* _Work item_
Transcribe word for word the lines below from the line with "InLiO in P4/mmm" through the line with "trigonal Ag6TeSe5 in", ends included.

* _Raw data_
_ _ _ _

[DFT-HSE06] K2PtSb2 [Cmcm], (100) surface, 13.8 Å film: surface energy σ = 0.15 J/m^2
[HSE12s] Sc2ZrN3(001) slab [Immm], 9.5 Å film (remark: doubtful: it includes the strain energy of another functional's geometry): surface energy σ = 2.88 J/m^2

_ _ _ _

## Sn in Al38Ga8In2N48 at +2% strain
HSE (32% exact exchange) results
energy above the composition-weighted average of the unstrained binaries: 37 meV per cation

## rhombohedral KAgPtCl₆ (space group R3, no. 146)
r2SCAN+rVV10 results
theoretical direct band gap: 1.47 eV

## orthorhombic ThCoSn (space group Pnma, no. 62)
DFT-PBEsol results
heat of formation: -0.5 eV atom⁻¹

_ _ _ _

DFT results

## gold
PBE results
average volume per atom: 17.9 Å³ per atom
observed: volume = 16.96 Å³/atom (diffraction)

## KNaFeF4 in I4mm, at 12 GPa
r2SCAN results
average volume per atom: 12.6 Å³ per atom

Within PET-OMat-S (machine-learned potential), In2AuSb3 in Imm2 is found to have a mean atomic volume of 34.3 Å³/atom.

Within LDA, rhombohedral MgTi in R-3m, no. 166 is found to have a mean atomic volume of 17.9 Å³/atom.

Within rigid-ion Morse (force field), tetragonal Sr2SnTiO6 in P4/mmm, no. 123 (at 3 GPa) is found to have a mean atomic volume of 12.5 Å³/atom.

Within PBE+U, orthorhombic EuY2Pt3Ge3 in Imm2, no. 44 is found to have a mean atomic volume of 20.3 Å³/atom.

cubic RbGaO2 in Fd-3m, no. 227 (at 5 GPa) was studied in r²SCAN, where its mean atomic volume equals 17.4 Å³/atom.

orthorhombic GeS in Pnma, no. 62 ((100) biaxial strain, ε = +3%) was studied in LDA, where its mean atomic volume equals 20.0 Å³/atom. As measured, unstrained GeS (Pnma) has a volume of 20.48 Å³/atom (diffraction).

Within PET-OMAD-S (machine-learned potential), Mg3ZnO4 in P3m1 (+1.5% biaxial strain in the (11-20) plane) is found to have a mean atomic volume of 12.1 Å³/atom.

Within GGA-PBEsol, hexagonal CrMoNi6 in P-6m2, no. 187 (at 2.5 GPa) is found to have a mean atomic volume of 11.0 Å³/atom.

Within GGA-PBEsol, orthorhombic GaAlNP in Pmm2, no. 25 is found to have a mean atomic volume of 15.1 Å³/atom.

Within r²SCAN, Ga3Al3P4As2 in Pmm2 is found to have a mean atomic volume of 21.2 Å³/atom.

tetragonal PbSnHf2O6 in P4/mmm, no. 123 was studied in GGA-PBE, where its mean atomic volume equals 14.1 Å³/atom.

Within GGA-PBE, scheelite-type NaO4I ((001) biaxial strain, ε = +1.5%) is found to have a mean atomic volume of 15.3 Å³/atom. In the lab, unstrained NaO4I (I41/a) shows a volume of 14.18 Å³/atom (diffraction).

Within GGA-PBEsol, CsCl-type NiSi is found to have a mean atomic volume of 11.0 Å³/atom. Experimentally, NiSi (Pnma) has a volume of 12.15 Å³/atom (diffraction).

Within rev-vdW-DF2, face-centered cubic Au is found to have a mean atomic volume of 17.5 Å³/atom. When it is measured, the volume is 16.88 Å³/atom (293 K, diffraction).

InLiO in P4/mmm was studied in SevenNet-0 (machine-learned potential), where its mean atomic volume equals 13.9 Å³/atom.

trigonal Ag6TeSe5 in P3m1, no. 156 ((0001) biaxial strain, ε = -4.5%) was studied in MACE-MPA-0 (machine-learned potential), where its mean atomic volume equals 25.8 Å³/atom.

_ _ _ _

* _Expected answer_
InLiO in P4/mmm was studied in SevenNet-0 (machine-learned potential), where its mean atomic volume equals 13.9 Å³/atom.

trigonal Ag6TeSe5 in P3m1, no. 156 ((0001) biaxial strain, ε = -4.5%) was studied in MACE-MPA-0 (machine-learned potential), where its mean atomic volume equals 25.8 Å³/atom.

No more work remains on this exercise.